Let $T', H', S'$ be the feet of the perpendiculars from $T, H, S$ onto $AB$. We know $\triangle AT'T$ is a $3:4:5$ right triangle, and $AT = AK = AB' - KB' = 9-3 =6$, so $TT' = 4.8$ and $AT' = 3.6$; also, $T'K = AK - AT' = 6-3.6 = 2.4$. Since $TT' : T'K = 2 : 1$ and $\triangle HH'K \sim \triangle TT'K$, we know $HH' : H'K = 2:1$ as well.
Let's do the same thing from the other side, looking at $\triangle CSS'$, $\triangle QSS'$, and $\triangle QHH'$. We get $SS' = 7.2$ and $QS'=2.4$, so $SS' : QS' = 3:1$ and therefore $HH' : QH' = 3:1$ as well.

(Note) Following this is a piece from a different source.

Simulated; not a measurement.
{"formula": "LuCo2CmO6", "space_group": "Pmc2_1", "property": "electric field gradients and quadrupole couplings", "method": {"name": "r²SCAN+U (U = 2.3 eV on Co)", "program": "dft", "known_error": "In our tests on 74 crystals, none a known magnet or with a U, 83 quadrupole couplings lay typically 10% from the measured ones, but small ones can be far off, and in four salts with nearly degenerate d orbitals Fe's Mössbauer splittings were mostly 1.6 to 3 times too large."}, "notes": ["The gradients are for atoms at rest. Vzz is the tensor's principal value of largest size. A coupling is the size of eQVzz/h, for the isotope's tabulated quadrupole moment Q (Stone, IAEA, INDC(NDS)-0833, 2021). A site's number counts its element's sites in the structure's order.", "Spin–orbit coupling is left out, which can move the gradients at and beside Lu and Cm. In our tests it moved some heavy elements' by next to nothing, and Bi's in Bi₂Se₃ by over half.", "The remaining notes are on the crystal's structure and ground state.", "Nearly all the compounds of Cm from which the hull is built are copies of like elements' compounds, so a missing competing phase is likelier than usual.", "In our tests on oxides, the gap in r²SCAN with a U missed measured ones by 0.5 eV on average, and was about as often too wide as too narrow.", "With spin–orbit coupling a gap in r²SCAN+U is usually too narrow, so it needn't be nearer the real one than the gap without.", "r²SCAN+U can choose the wrong magnetic order, or give one to a crystal that really has none."], "caution": "Some of these results are doubtful; see the notes after them.", "values": {"sites": {"Lu": {"Vzz_1e21_V_per_m2": -14.6, "asymmetry": 0.13, "isotope": "175Lu", "quadrupole_coupling_size_MHz": 1229, "highest_NQR_line_MHz": 263}, "Co": {"Vzz_1e21_V_per_m2": -1.65, "asymmetry": 0.85, "isotope": "59Co", "quadrupole_coupling_size_MHz": 16.7, "highest_NQR_line_MHz": 3.31}, "Cm": {"Vzz_1e21_V_per_m2": null}, "O1": {"Vzz_1e21_V_per_m2": 9.31, "asymmetry": 0.42, "isotope": "17O", "quadrupole_coupling_size_MHz": 5.76, "highest_NQR_line_MHz": 1.67}, "O2": {"Vzz_1e21_V_per_m2": 9.39, "asymmetry": 0.16, "isotope": "17O", "quadrupole_coupling_size_MHz": 5.81, "highest_NQR_line_MHz": 1.74}, "O3": {"Vzz_1e21_V_per_m2": 9.07, "asymmetry": 0.08, "isotope": "17O", "quadrupole_coupling_size_MHz": 5.62, "highest_NQR_line_MHz": 1.68}, "O4": {"Vzz_1e21_V_per_m2": 9.23, "asymmetry": 0.13, "isotope": "17O", "quadrupole_coupling_size_MHz": 5.72, "highest_NQR_line_MHz": 1.71}}}, "structure": {"cell": {"a": 7.456, "b": 5.186, "c": 5.421}, "sites": [["Lu", "2a", 0, 0.2312, 0], ["Co", "4c", 0.2429, 0.2528, 0.4307], ["Cm", "2b", 0.5, 0.2642, 0.8712], ["O", "2a", 0, 0.3563, 0.3969], ["O", "2b", 0.5, 0.1706, 0.445], ["O", "4c", 0.1913, 0.0512, 0.7276], ["O", "4c", 0.2874, 0.4455, 0.1311]], "relaxed_in": "r²SCAN+U (U = 2.3 eV on Co)", "starting_structure": "a guess, made by putting other elements into another crystal's structure, with its cell estimated from like compounds, by learned potentials and a fit to DFT's volumes"}, "ground_state": {"method": "r²SCAN+U", "program": "dft", "energy_above_hull_meV_per_atom": 43, "magnetic_order": "antiferromagnetic"}, "notes_on_the_results": {"notes": ["In 10²¹ V/m², Vzz comes out as −29.3 (asymmetry 0.44) at Cm. That isn't given as a value, since the f shell may be partly filled, and this calculation can't be relied on for which of its orbitals are filled.", "By Löwdin's projections, Co's d orbitals hold 7.21 electrons, and dxy + dx²−y² − (dxz + dyz)/2 − dz² is −0.05, with z along the axis of Vzz. These counts move charge from anions to cations, so they compare only between sites with like neighbours, and to about 0.03 electron. A positive imbalance makes Vzz more positive, but uneven p orbitals, which aren't counted, often outweigh it.", "The gradients are those of the magnetic state, whose order, uneven filling of the orbitals or slight distortion can give a site a gradient or an asymmetry that the structure's symmetry forbids. Where it makes a site's atoms differ, the largest is given. Vzz runs from −1.65 to −1.40 at Co. An NQR line leaves out the hyperfine field of that order, which would split it.", "Where the asymmetry is near 1, Vzz's sign and axis say little."]}, "run_times": {"this_property": ["r²SCAN+U single point with electric field gradients (20 atoms, 200 k-points, spin-polarised): 96 s on 16 vCPUs (AMD EPYC).", "r²SCAN+U single point (20 atoms, 200 k-points, spin-polarised): 2.0 min on 16 vCPUs (AMD EPYC).", "Together these used 58 vCPU-minutes."]}}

It follows that $H'K : HH' : QH' = 3 : 6 : 2$ so $H'K : QH' = 3 : 2$. But we know $H'K + QH' = 7$, so $H'K = 4.2$ and $QH' = 2.8$, and therefore $HH' = 8.4$. The area of the triangle we want is $\frac12 (7)(8.4) = 29.4$.